Directions for this task: According to the extract on reception analysis, what term describes the analysis of the social and political context in which content is produced?

Birmingham University Centre for Contemporary cultural studies headed by Stuart Hall is most
prominent in this regard. Hall argued that the researchers should direct their attention toward:
·  Analysis of that social and political context in which content is produced (encoding)
·  The consumption of media content
The essence of the reception approach is to locate the attribution and construction of meaning (derived
from media) with the receiver. Media messages are always open and polysemic (having multiple
meanings) and are interpreted according the context and culture of receivers.
Stuart Hall emphasized the stages of transformation through which any media message passes on the
way from its origins to its reception and interpretation. It drew from the basic principles of structuralism
and semiology which presumed that any meaningful message is constructed from sign which can have
denotative and connotative meanings, depending on the choices made by an encoder.
He accepted some of the elements of semiology on these two grounds:
First, communicators choose to encode messages.
For ideological and institutional communicators choose to encode messages for ideological and
institutional purposes and manipulate language and media for those ends (media messages are given a
preferred reading, or what might now be called spin.
Secondly, receivers (decoders) are not obliged to accept messages as sent but can and do resist
ideological influence by applying variant or oppositional readings, according to their own experience
and outlook
In laying out his views about decoding, Hall proposed an approach to audience research that has come
to be known as reception studies or reception analysis.
A central feature of this approach is its focus on how various types of audience members make sense of
the specific forms of content.

Data:
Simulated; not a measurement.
{"formula": "Cu4Ge3SiO12", "space_group": "Pmm2", "property": "effective masses", "method": {"name": "r²SCAN+rVV10 without spin–orbit coupling or phonons, as the bare bands' conductivity masses, averaged over each edge's carriers at 300 K", "program": "The DFT code and BoltzTraP2 26.3.1"}, "notes": ["The layers lie in the ab plane.", "By the lengths of its bonds it only just counts as layered, so the mass within its layers needn't be that of separate sheets.", "A carrier's mass is the harmonic mean over directions.", "The distance to the next band is the least at one k-point, among the states within 0.1 eV of the edge.", "The moments are held in their order, which a real crystal may have lost at 300 K. Another order, even of nearly the same energy, can halve or double a heavy mass.", "Values are capped at 50 mₑ. A heavier mass is only rough, and the interpolation's noise can make it far too light.", "The calculated cell is nearly 4 copies of a smaller one. That folds the bands, so the next band can be the same one, brought from another wavevector.", "The remaining notes are on the crystal's structure and ground state.", "Without a U, the gap in r²SCAN+rVV10 of a compound with moments on an open d shell can be several times too narrow.", "r²SCAN+rVV10 can choose the wrong magnetic order, or give one to a crystal that really has none."], "caution": "Some of these results are doubtful; see the notes after them.", "values": {"electron_mass_mₑ": 4.1, "electron_masses_by_direction_mₑ": {"along a": 1.5, "along c": 19, "along b": "over 50"}, "electron_mass_within_layers_mₑ": 3.0, "electron_density_of_states_mass_mₑ": 8.4, "effective_density_of_conduction_states_at_300_K_per_cm3": 6.1e+20, "distance_to_the_next_conduction_band_of_its_spin_eV": 0.0, "hole_mass_mₑ": 4.2, "hole_masses_by_direction_mₑ": {"along a": 2.0, "along c": 4.5, "along b": "over 50"}, "hole_mass_within_layers_mₑ": 4.0, "hole_density_of_states_mass_mₑ": 5.8, "effective_density_of_valence_states_at_300_K_per_cm3": 3.5e+20, "distance_to_the_next_valence_band_of_its_spin_eV": 0.0}, "structure": {"cell": {"a": 2.917, "b": 16.569, "c": 4.795}, "sites": [["Cu", "2g", 0, 0.1254, 0], ["Cu", "2g", 0, 0.3768, 0.0041], ["Ge", "1c", 0.5, 0, 0.4341], ["Ge", "2h", 0.5, 0.2514, 0.5687], ["Si", "1d", 0.5, 0.5, 0.4133], ["O", "1a", 0, 0, 0.6448], ["O", "1b", 0, 0.5, 0.5857], ["O", "2g", 0, 0.252, 0.3577], ["O", "2h", 0.5, 0.0858, 0.2228], ["O", "2h", 0.5, 0.165, 0.777], ["O", "2h", 0.5, 0.3365, 0.7823], ["O", "2h", 0.5, 0.4193, 0.2214]], "relaxed_in": "r²SCAN+rVV10", "starting_structure": "a calculated one from the Materials Project"}, "ground_state": {"method": "r²SCAN+rVV10", "program": "dft", "energy_above_hull_meV_per_atom": 64, "magnetic_order": "antiferromagnetic"}, "notes_on_the_results": {"notes": ["Electrons: 1.48 mₑ along a, 19.1 along c and 1000 along b, with a harmonic mean of 4.13. Within the layers the mass runs from 1.48 mₑ along a to 1000 along b, with a harmonic mean of 2.97, or 2.88 with the heavier counted as 50. Their density-of-states mass, with all bands and valleys, is 8.36 mₑ. At the edge's own wavevector, the next band of its spin lies 0.02 eV higher. Among the states within 0.1 eV of the edge, that vertical distance falls to zero.", "Holes: 2.02 mₑ along a, 4.49 along c and 340 along b, with a harmonic mean of 4.16. Within the layers the mass runs from 2.02 mₑ along a to 340 along b, with a harmonic mean of 4.01, or 3.88 with the heavier counted as 50. Their density-of-states mass, with all bands and valleys, is 5.79 mₑ. Two bands of one spin meet at the edge, to within 5 meV.", "The gap of these bands, 1.69 eV, is well under HSE06's, 4.11, but HSE06 can overstate the gaps of such compounds, so either may be the nearer."], "on_the_method": {"known_error": "We have no test on magnets or on bands as narrow as its electrons' and holes', whose masses depend strongly on the functional, and whose real carriers often hop as small polarons."}}, "run_times": {"this_property": ["r²SCAN+rVV10 single point with band energies, 8 runs (40 atoms, 100 k-points, spin-polarised): from 36 s (bands at 1 k-point) to 4.4 min (bands at 160 k-points) on 16 vCPUs (AMD EPYC), summing to 23 min.", "BoltzTraP2, band interpolation and Boltzmann transport (40 atoms, 26 bands, 238 irreducible k-points): 6 s on 4 vCPUs (Intel Xeon).", "Together these used 6.0 vCPU-hours."]}}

Task response: Encoding